These Cranberry White Chocolate Slice and Bake Shortbread cookies are the easiest holiday cookie! The dough base is made with just 5 ingredients, and the cookies are tender and buttery in the middle, and perfectly crisp around the edges. Finish them with a simple and beautiful drizzle of white chocolate.
Course Cookies, Dessert
Cuisine Dessert
Keyword Easy Christmas Cookies, Easy Cookie Recipes
Prep Time 30 minutes
Cook Time 13 minutes
Chil Time 2 hours
Servings 24 cookies
Author Stephanie Simmons


For the Cookies

  • 13 TBSP salted buter, softened
  • 3/4 cup brown sugar, packed
  • 1 large egg
  • 2 tsp vanilla extract
  • 2 cups all-purpose flour
  • pinch salt
  • 5 ounces white chocolate, chopped
  • 3/4 cup sweetened dried cranberries, roughly chopped
  • raw or coarse sugar, for rolling

For Decorating

  • 4 ounces white chocolate, finely chopped


  • Make the Cookie Dough: Beat softened butter in a large mixing bowl with an electric mixer, until well creamed. Add brown sugar and mix until well creamed with the butter, about least 1 minute. Add the vanilla and egg and mix until just combined. Add the flour and salt and mix until just combined. Mix in the chopped white chocolate and cranberries last.
  • Chill the Dough: Divide the dough into two equal logs, about 8 inches long and 2 inches wide. Add some raw or coarse sugar to a plate, and roll each dough log in the sugar to coat the outside. Wrap logs tightly in plastic wrap and chill in the fridge for at least 2 hours, or up to 2 days.
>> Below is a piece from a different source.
["N", 0.8333, 0.1667, 0.5461], ["Ga", 0.0, 0.5, 0.5031], ["Ga", 0.1667, 0.8333, 0.5031], ["Ga", 0.0, 0.0, 0.5031], ["Ga", 0.1667, 0.3333, 0.5031], ["Ga", 0.3333, 0.6667, 0.5031], ["Ga", 0.3333, 0.1667, 0.5031], ["Ga", 0.5, 0.5, 0.5031], ["Ga", 0.6667, 0.8333, 0.5031], ["Ga", 0.5, 0.0, 0.5031], ["Ga", 0.6667, 0.3333, 0.5031], ["Ga", 0.8333, 0.6667, 0.5031], ["Ga", 0.8333, 0.1667, 0.5031], ["N", 0.1667, 0.6667, 0.489], ["N", 0.3333, 1.0, 0.489], ["N", 0.1667, 0.1667, 0.489], ["N", 0.3333, 0.5, 0.489], ["N", 0.5, 0.8333, 0.489], ["N", 0.5, 0.3333, 0.489], ["N", 0.6667, 0.6667, 0.489], ["N", 0.8333, 1.0, 0.489], ["N", 0.6667, 0.1667, 0.489], ["N", 0.8333, 0.5, 0.489], ["N", 0.0, 0.8333, 0.489], ["N", 1.0, 0.3333, 0.489], ["Ga", 0.1667, 0.6667, 0.4459], ["Ga", 0.3333, 1.0, 0.4459], ["Ga", 0.1667, 0.1667, 0.4459], ["Ga", 0.3333, 0.5, 0.4459], ["Ga", 0.5, 0.8333, 0.4459], ["Ga", 0.5, 0.3333, 0.4459], ["Ga", 0.6667, 0.6667, 0.4459], ["Ga", 0.8333, 1.0, 0.4459], ["Ga", 0.6667, 0.1667, 0.4459], ["Ga", 0.8333, 0.5, 0.4459], ["Ga", 0.0, 0.8333, 0.4459], ["Ga", 1.0, 0.3333, 0.4459], ["N", 0.0, 0.5, 0.4318], ["N", 0.1667, 0.8333, 0.4318], ["N", 0.0, 0.0, 0.4318], ["N", 0.1667, 0.3333, 0.4318], ["N", 0.3333, 0.6667, 0.4318], ["N", 0.3333, 0.1667, 0.4318], ["N", 0.5, 0.5, 0.4318], ["N", 0.6667, 0.8333, 0.4318], ["N", 0.5, 0.0, 0.4318], ["N", 0.6667, 0.3333, 0.4318], ["N", 0.8333, 0.6667, 0.4318], ["N", 0.8333, 0.1667, 0.4318], ["Ga", 0.0, 0.5, 0.3888], ["Ga", 0.1667, 0.8333, 0.3888], ["Ga", 0.0, 0.0, 0.3888], ["Ga", 0.1667, 0.3333, 0.3888], ["Ga", 0.3333, 0.6667, 0.3888], ["Ga", 0.3333, 0.1667, 0.3888], ["Ga", 0.5, 0.5, 0.3888], ["Ga", 0.6667, 0.8333, 0.3888], ["Ga", 0.5, 0.0, 0.3888], ["Ga", 0.6667, 0.3333, 0.3888], ["Ga", 0.8333, 0.6667, 0.3888], ["Ga", 0.8333, 0.1667, 0.3888], ["N", 0.1667, 0.6667, 0.3747], ["N", 0.3333, 1.0, 0.3747], ["N", 0.1667, 0.1667, 0.3747], ["N", 0.3333, 0.5, 0.3747], ["N", 0.5, 0.8333, 0.3747], ["N", 0.5, 0.3333, 0.3747], ["N", 0.6667, 0.6667, 0.3747], ["N", 0.8333, 1.0, 0.3747], ["N", 0.6667, 0.1667, 0.3747], ["N", 0.8333, 0.5, 0.3747], ["N", 0.0, 0.8333, 0.3747], ["N", 1.0, 0.3333, 0.3747], ["H", 0.3333, 1.0, 0.3523], ["H", 0.1667, 0.1667, 0.3523], ["H", 0.3333, 0.5, 0.3523], ["H", 0.5, 0.8333, 0.3523], ["H", 0.6667, 0.6667, 0.3523], ["H", 0.6667, 0.1667, 0.3523], ["H", 0.8333, 0.5, 0.3523], ["H", 0.0, 0.8333, 0.3523], ["H", 1.0, 0.3333, 0.3523], ["Ga", 0.0016, 0.5018, 0.0003], ["Ga", 0.1721, 0.832, 0.0], ["Ga", 0.0032, 0.9985, 0.9991], ["Ga", 0.1712, 0.3323, 0.9994], ["Ga", 0.338, 0.6645, 0.0028], ["Ga", 0.3357, 0.1636, 0.0008], ["Ga", 0.5019, 0.4965, 0.0022], ["Ga", 0.6737, 0.828, 0.9983], ["Ga", 0.5081, 0.9984, 0.0002], ["Ga", 0.6672, 0.3304, 0.0007], ["Ga", 0.8328, 0.6626, 0.0013], ["Ga", 0.8438, 0.1622, 0.9982], ["N", 0.1685, 0.6664, 0.015], ["N", 0.3379, 0.9979, 0.0136], ["N", 0.1685, 0.165, 0.0141], ["N", 0.3334, 0.4953, 0.0153], ["N", 0.5081, 0.8318, 0.0138], ["N", 0.501, 0.3279, 0.0152], ["N", 0.6675, 0.6626, 0.0152], ["N", 0.8368, 0.9951, 0.0142], ["N", 0.6776, 0.1674, 0.0134], ["N", 0.8344, 0.4968, 0.0145], ["N", 0.0039, 0.8315, 0.013], ["N", 0.0056, 0.3357, 0.0126], ["Ga", 0.1665, 0.6668, 0.0575], ["Ga", 0.3341, 0.9998, 0.057], ["Ga", 0.1666, 0.1665, 0.057], ["Ga", 0.3327, 0.4987, 0.0577], ["Ga", 0.5021, 0.8336, 0.0569], ["Ga", 0.5002, 0.3325, 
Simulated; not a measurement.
{"series": "dissociative adsorption, as the site's atoms change (reaction: SiH₃CH₃(g) → SiH₂CH₃* + H*; crystal: Si₀.₇₅Ge₀.₂₅; face: (001)-2×1; cover of the other sites: none; site: the two atoms of one dimer; strain: that of growth on Si)", "what_changes": "the site's atoms", "about": "These values are gathered from the members' own records, and the series may have further members that aren't given here. A pair of members is compared in the methods that have both. The methods disagree on it if two put it in opposite orders, each by more than any stated margin, and it's otherwise too close to tell if one is within that margin. Signs are counted likewise. A percentage is null where the mean size is within the margin. Agreement between methods doesn't show that they're right.", "quantities": [{"quantity": "the barrier from the lowest earlier minimum on the surface to the saddle, in eV", "methods_and_checks": ["Plane-wave PAW DFT on slabs in the DFT code, with no zero-point terms. A learned potential proposed the structures, r²SCAN+rVV10 converged them, and any other method is a single point on those. This sort of step missed our check against measurements. Against 5 measured activation energies of hydrides' and HCl's sticking on Si(001) and Ge(001), with zero-point terms added and the lowest of our mechanisms for each, r²SCAN+rVV10 was off by 0.35 eV on average (132% of their mean size), and too low in each. On the same structures the error was 0.32 eV (121%) in HSE06-D3(BJ), 0.25 eV (94%) in rev-vdW-DF2, 0.24 eV (88%) in RPBE. Of 4 differences over 0.3 eV between those cases, r²SCAN+rVV10 had the right sign in 4, and was off by 0.14 eV (30%) on average. An apparent activation energy of sticking is only a rough measure of the saddle's energy from the gas. RPBE has no dispersion term, so can put a state that dispersion binds, as it does a large adsorbed molecule, far too high. The methods' agreement is therefore also counted without it."], "members": [{"member": "at the two atoms of one dimer (bare Ge and bare Ge)", "r²SCAN+rVV10": 0.63, "HSE06-D3(BJ)": 0.72, "rev-vdW-DF2": 0.75, "RPBE": 0.63}, {"member": "at the two atoms of one dimer (bare Si and bare Ge)", "r²SCAN+rVV10": 0.47, "HSE06-D3(BJ)": 0.56, "rev-vdW-DF2": 0.56, "RPBE": 0.4}, {"member": "at the two atoms of one dimer (bare Si and bare Si)", "r²SCAN+rVV10": 0.41, "HSE06-D3(BJ)": 0.46, "rev-vdW-DF2": 0.47, "RPBE": 0.28}], "agreement": {"margin": 0.03, "all methods but RPBE": {"on_each_member's_sign": {"agree": 3, "disagree": 0}, "on_each_pair's_order": {"agree": 3, "disagree": 0}}, "all methods": {"on_each_member's_sign": {"agree": 3, "disagree": 0}, "on_each_pair's_order": {"agree": 3, "disagree": 0}}, "HSE06-D3(BJ) against r²SCAN+rVV10": {"on_each_member's_sign": {"agree": 3, "disagree": 0}, "on_each_pair's_order": {"agree": 3, "disagree": 0}, "mean_difference": 0.0767, "mean_absolute_difference_as_percent_of_the_mean_size": 15.2, "mean_absolute_difference_in_changes_between_members_as_percent_of_their_mean_size": 18.2}, "rev-vdW-DF2 against r²SCAN+rVV10": {"on_each_member's_sign": {"agree": 3, "disagree": 0}, "on_each_pair's_order": {"agree": 3, "disagree": 0}, "mean_difference": 0.09, "mean_absolute_difference_as_percent_of_the_mean_size": 17.9, "mean_absolute_difference_in_changes_between_members_as_percent_of_their_mean_size": 27.3}, "RPBE against r²SCAN+rVV10": {"on_each_member's_sign": {"agree": 3, "disagree": 0}, "on_each_pair's_order": {"agree": 3, "disagree": 0}, "mean_difference": -0.0667, "mean_absolute_difference_as_percent_of_the_mean_size": 13.2, "mean_absolute_difference_in_changes_between_members_as_percent_of_their_mean_size": 59.1}}}, {"quantity": "the largest rise on the whole way from the reactants to the products, any desorption included, in eV", "methods_and_checks": ["Plane-wave PAW DFT on slabs in the DFT code, with no zero-point terms. A learned potential proposed the structures, r²SCAN+rVV10 converged them, and any other method is a single point on those. This sort of step missed our check against measurements. Against 5 measured activation energies of hydrides' and HCl's sticking on Si(001) and Ge(001), with zero-point terms added and the lowest of our mechanisms for each, r²SCAN+rVV10 was off by 0.35 eV on average (132% of their mean size), and too low in each. On the same structures the error was 0.32 eV (121%) in HSE06-D3(BJ), 0.25 eV (94%) in rev-vdW-DF2, 0.24 eV (88%) in RPBE. Of 4 differences over 0.3 eV between those cases, r²SCAN+rVV10 had the right sign in 4, and was off by 0.14 eV (30%) on average. An apparent activation energy of sticking is only a rough measure of the saddle's energy from the gas. RPBE has no dispersion term, so can put a state that dispersion binds, as it does a large adsorbed molecule, far too high. The methods' agreement is therefore also counted without it."], "members": [{"member": "at the two atoms of one dimer (bare Ge and bare Ge)", "r²SCAN+rVV10": 0.63, "HSE06-D3(BJ)": 0.72, "rev-vdW-DF2": 0.75, "RPBE": 0.76}, {"member": "at the two atoms of one dimer (bare Si and bare Ge)", "r²SCAN+rVV10": 0.47, "HSE06-D3(BJ)": 0.56, "rev-vdW-DF2": 0.56, "RPBE": 0.47}, {"member": "at the two atoms of one dimer (bare Si and bare Si)", "r²SCAN+rVV10": 0.41, "HSE06-D3(BJ)": 0.46, "rev-vdW-DF2": 0.47, "RPBE": 0.35}], "agreement": {"margin": 0.03, "all methods but RPBE": {"on_each_member's_sign": {"agree": 3, "disagree": 0}, "on_each_pair's_order": {"agree": 3, "disagree": 0}}, "all methods": {"on_each_member's_sign": {"agree": 3, "disagree": 0}, "on_each_pair's_order": {"agree": 3, "disagree": 0}}, "HSE06-D3(BJ) against r²SCAN+rVV10": {"on_each_member's_sign": {"agree": 3, "disagree": 0}, "on_each_pair's_order": {"agree": 3, "disagree": 0}, "mean_difference": 0.0767, "mean_absolute_difference_as_percent_of_the_mean_size": 15.2, "mean_absolute_difference_in_changes_between_members_as_percent_of_their_mean_size": 18.2}, "rev-vdW-DF2 against r²SCAN+rVV10": {"on_each_member's_sign": {"agree": 3, "disagree": 0}, "on_each_pair's_order": {"agree": 3, "disagree": 0}, "mean_difference": 0.09, "mean_absolute_difference_as_percent_of_the_mean_size": 17.9, "mean_absolute_difference_in_changes_between_members_as_percent_of_their_mean_size": 27.3}, "RPBE against r²SCAN+rVV10": {"on_each_member's_sign": {"agree": 3, "disagree": 0}, "on_each_pair's_order": {"agree": 3, "disagree": 0}, "mean_difference": 0.0233, "mean_absolute_difference_as_percent_of_the_mean_size": 12.6, "mean_absolute_difference_in_changes_between_members_as_percent_of_their_mean_size": 86.4}}}, {"quantity": "the saddle's energy from the gas, in eV", "methods_and_checks": ["Plane-wave PAW DFT on slabs in the DFT code, with no zero-point terms. A learned potential proposed the structures, r²SCAN+rVV10 converged them, and any other method is a single point on those. This sort of step missed our check against measurements. Against 5 measured activation energies of hydrides' and HCl's sticking on Si(001) and Ge(001), with zero-point terms added and the lowest of our mechanisms for each, r²SCAN+rVV10 was off by 0.35 eV on average (132% of their mean size), and too low in each. On the same structures the error was 0.32 eV (121%) in HSE06-D3(BJ), 0.25 eV (94%) in rev-vdW-DF2, 0.24 eV (88%) in RPBE. Of 4 differences over 0.3 eV between those cases, r²SCAN+rVV10 had the right sign in 4, and was off by 0.14 eV (30%) on average. An apparent activation energy of sticking is only a rough measure of the saddle's energy from the gas. RPBE has no dispersion term, so can put a state that dispersion binds, as it does a large adsorbed molecule, far too high. The methods' agreement is therefore also counted without it."], "members": [{"member": "at the two atoms of one dimer (bare Ge and bare Ge)", "r²SCAN+rVV10": 0.08, "HSE06-D3(BJ)": 0.05, "rev-vdW-DF2": 0.27, "RPBE": 0.76}, {"member": "at the two atoms of one dimer (bare Si and bare Ge)", "r²SCAN+rVV10": -0.18, "HSE06-D3(BJ)": -0.22, "rev-vdW-DF2": -0.01, "RPBE": 0.47}, {"member": "at the two atoms of one dimer (bare Si and bare Si)", "r²SCAN+rVV10": -0.26, "HSE06-D3(BJ)": -0.33, "rev-vdW-DF2": -0.11, "RPBE": 0.35}], "agreement": {"margin": 0.03, "all methods but RPBE": {"on_each_member's_sign": {"agree": 2, "disagree": 0, "too_close_to_tell": 1}, "on_each_pair's_order": {"agree": 3, "disagree": 0}}, "all methods": {"on_each_member's_sign": {"agree": 1, "disagree": 2}, "on_each_pair's_order": {"agree": 3, "disagree": 0}}, "HSE06-D3(BJ) against r²SCAN+rVV10": {"on_each_member's_sign": {"agree": 3, "disagree": 0}, "on_each_pair's_order": {"agree": 3, "disagree": 0}, "mean_difference": -0.0467, "mean_absolute_difference_as_percent_of_the_mean_size": 26.9, "mean_absolute_difference_in_changes_between_members_as_percent_of_their_mean_size": 11.8}, "rev-vdW-DF2 against r²SCAN+rVV10": {"on_each_member's_sign": {"agree": 2, "disagree": 0, "too_close_to_tell": 1}, "on_each_pair's_order": {"agree": 3, "disagree": 0}, "mean_difference": 0.17, "mean_absolute_difference_as_percent_of_the_mean_size": 98.1, "mean_absolute_difference_in_changes_between_members_as_percent_of_their_mean_size": 11.8}, "RPBE against r²SCAN+rVV10": {"on_each_member's_sign": {"agree": 1, "disagree": 2}, "on_each_pair's_order": {"agree": 3, "disagree": 0}, "mean_difference": 0.647, "mean_absolute_difference_as_percent_of_the_mean_size": 373.1, "mean_absolute_difference_in_changes_between_members_as_percent_of_their_mean_size": 20.6}}}, {"quantity": "the adsorption energy, in eV", "methods_and_checks": ["Plane-wave PAW DFT on slabs in the DFT code, with no zero-point terms. A learned potential proposed the structures, r²SCAN+rVV10 converged them, and any other method is a single point on those. This sort of step missed our check against measurements. Against 5 measured activation energies of hydrides' and HCl's sticking on Si(001) and Ge(001), with zero-point terms added and the lowest of our mechanisms for each, r²SCAN+rVV10 was off by 0.35 eV on average (132% of their mean size), and too low in each. On the same structures the error was 0.32 eV (121%) in HSE06-D3(BJ), 0.25 eV (94%) in rev-vdW-DF2, 0.24 eV (88%) in RPBE. Of 4 differences over 0.3 eV between those cases, r²SCAN+rVV10 had the right sign in 4, and was off by 0.14 eV (30%) on average. An apparent activation energy of sticking is only a rough measure of the saddle's energy from the gas. RPBE has no dispersion term, so can put a state that dispersion binds, as it does a large adsorbed molecule, far too high. The methods' agreement is therefore also counted without it."], "members": [{"member": "at the two atoms of one dimer (bare Ge and bare Ge)", "r²SCAN+rVV10": -0.55, "HSE06-D3(BJ)": -0.67, "rev-vdW-DF2": -0.48, "RPBE": 0.13}, {"member": "at the two atoms of one dimer (bare Si and bare Ge)", "r²SCAN+rVV10": -0.66, "HSE06-D3(BJ)": -0.78, "rev-vdW-DF2": -0.57, "RPBE": 0.07}, {"member": "at the two atoms of one dimer (bare Si and bare Si)", "r²SCAN+rVV10": -0.67, "HSE06-D3(BJ)": -0.79, "rev-vdW-DF2": -0.58, "RPBE": 0.07}], "agreement": {"margin": 0.03, "all methods but RPBE": {"on_each_member's_sign": {"agree": 3, "disagree": 0}, "on_each_pair's_order": {"agree": 2, "disagree": 0, "too_close_to_tell": 1}}, "all methods": {"on_each_member's_sign": {"agree": 0, "disagree": 3}, "on_each_pair's_order": {"agree": 2, "disagree": 0, "too_close_to_tell": 1}}, "HSE06-D3(BJ) against r²SCAN+rVV10": {"on_each_member's_sign": {"agree": 3, "disagree": 0}, "on_each_pair's_order": {"agree": 2, "disagree": 0, "too_close_to_tell": 1}, "mean_difference": -0.12, "mean_absolute_difference_as_percent_of_the_mean_size": 19.1, "mean_absolute_difference_in_changes_between_members_as_percent_of_their_mean_size": 0.0}, "rev-vdW-DF2 against r²SCAN+rVV10": {"on_each_member's_sign": {"agree": 3, "disagree": 0}, "on_each_pair's_order": {"agree": 2, "disagree": 0, "too_close_to_tell": 1}, "mean_difference": 0.0833, "mean_absolute_difference_as_percent_of_the_mean_size": 13.3, "mean_absolute_difference_in_changes_between_members_as_percent_of_their_mean_size": 16.7}, "RPBE against r²SCAN+rVV10": {"on_each_member's_sign": {"agree": 0, "disagree": 3}, "on_each_pair's_order": {"agree": 2, "disagree": 0, "too_close_to_tell": 1}, "mean_difference": 0.717, "mean_absolute_difference_as_percent_of_the_mean_size": 114.4, "mean_absolute_difference_in_changes_between_members_as_percent_of_their_mean_size": 50.0}}}, {"quantity": "the reaction energy, in eV", "methods_and_checks": ["Plane-wave PAW DFT on slabs in the DFT code, with no zero-point terms. A learned potential proposed the structures, r²SCAN+rVV10 converged them, and any other method is a single point on those. This sort of step missed our check against measurements. Against 5 measured activation energies of hydrides' and HCl's sticking on Si(001) and Ge(001), with zero-point terms added and the lowest of our mechanisms for each, r²SCAN+rVV10 was off by 0.35 eV on average (132% of their mean size), and too low in each. On the same structures the error was 0.32 eV (121%) in HSE06-D3(BJ), 0.25 eV (94%) in rev-vdW-DF2, 0.24 eV (88%) in RPBE. Of 4 differences over 0.3 eV between those cases, r²SCAN+rVV10 had the right sign in 4, and was off by 0.14 eV (30%) on average. An apparent activation energy of sticking is only a rough measure of the saddle's energy from the gas. RPBE has no dispersion term, so can put a state that dispersion binds, as it does a large adsorbed molecule, far too high. The methods' agreement is therefore also counted without it."], "members": [{"member": "at the two atoms of one dimer (bare Ge and bare Ge)", "r²SCAN+rVV10": -1.68, "HSE06-D3(BJ)": -1.77, "rev-vdW-DF2": -1.35, "RPBE": -0.85}, {"member": "at the two atoms of one dimer (bare Si and bare Ge)", "r²SCAN+rVV10": -1.99, "HSE06-D3(BJ)": -2.08, "rev-vdW-DF2": -1.7, "RPBE": -1.2}, {"member": "at the two atoms of one dimer (bare Si and bare Si)", "r²SCAN+rVV10": -2.28, "HSE06-D3(BJ)": -2.36, "rev-vdW-DF2": -2.05, "RPBE": -1.57}], "agreement": {"margin": 0.03, "all methods but RPBE": {"on_each_member's_sign": {"agree": 3, "disagree": 0}, "on_each_pair's_order": {"agree": 3, "disagree": 0}}, "all methods": {"on_each_member's_sign": {"agree": 3, "disagree": 0}, "on_each_pair's_order": {"agree": 3, "disagree": 0}}, "HSE06-D3(BJ) against r²SCAN+rVV10": {"on_each_member's_sign": {"agree": 3, "disagree": 0}, "on_each_pair's_order": {"agree": 3, "disagree": 0}, "mean_difference": -0.0867, "mean_absolute_difference_as_percent_of_the_mean_size": 4.4, "mean_absolute_difference_in_changes_between_members_as_percent_of_their_mean_size": 1.7}, "rev-vdW-DF2 against r²SCAN+rVV10": {"on_each_member's_sign": {"agree": 3, "disagree": 0}, "on_each_pair's_order": {"agree": 3, "disagree": 0}, "mean_difference": 0.283, "mean_absolute_difference_as_percent_of_the_mean_size": 14.3, "mean_absolute_difference_in_changes_between_members_as_percent_of_their_mean_size": 16.7}, "RPBE against r²SCAN+rVV10": {"on_each_member's_sign": {"agree": 3, "disagree": 0}, "on_each_pair's_order": {"agree": 3, "disagree": 0}, "mean_difference": 0.777, "mean_absolute_difference_as_percent_of_the_mean_size": 39.2, "mean_absolute_difference_in_changes_between_members_as_percent_of_their_mean_size": 20.0}}}]}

You can also chill the dough in the freezer for 1 hour or up to 4 weeks (thaw dough in the fridge overnight before baking).
    Tip: To keep the dough from flattening on one side, place the dough log inside two drinking glasses (one on each end). This will keep the log more well-rounded.
  • Bake: Once the dough has chilled, preheat your oven to 350 degrees F. Line a few cookie sheets with parchment paper or a silicone baking mat. Slice each cookie dough log into 12-14 equal slices. Place cookies a few inches apart on the cookie sheet, and bake for 12-14 minutes. The edges will be lightly browned. Keep additional cookie sheets full of unbaked cookies in the fridge, covered with a kitchen towel, until ready to bake.
    Let cookies cool on the cookie sheet for a few minutes, then transfer to a cooling rack to cool completely.
  • Serve + Store: Melt your finely chopped white chocolate in a microwave-safe bowl, in 20 second intervals, stirring between, until fully melted. Drizzle over the cookies. Enjoy once the chocolate has set (you can speed this up by popping them in the fridge).
    Store leftover cookies in an airtight container at room temp for 4-6 days.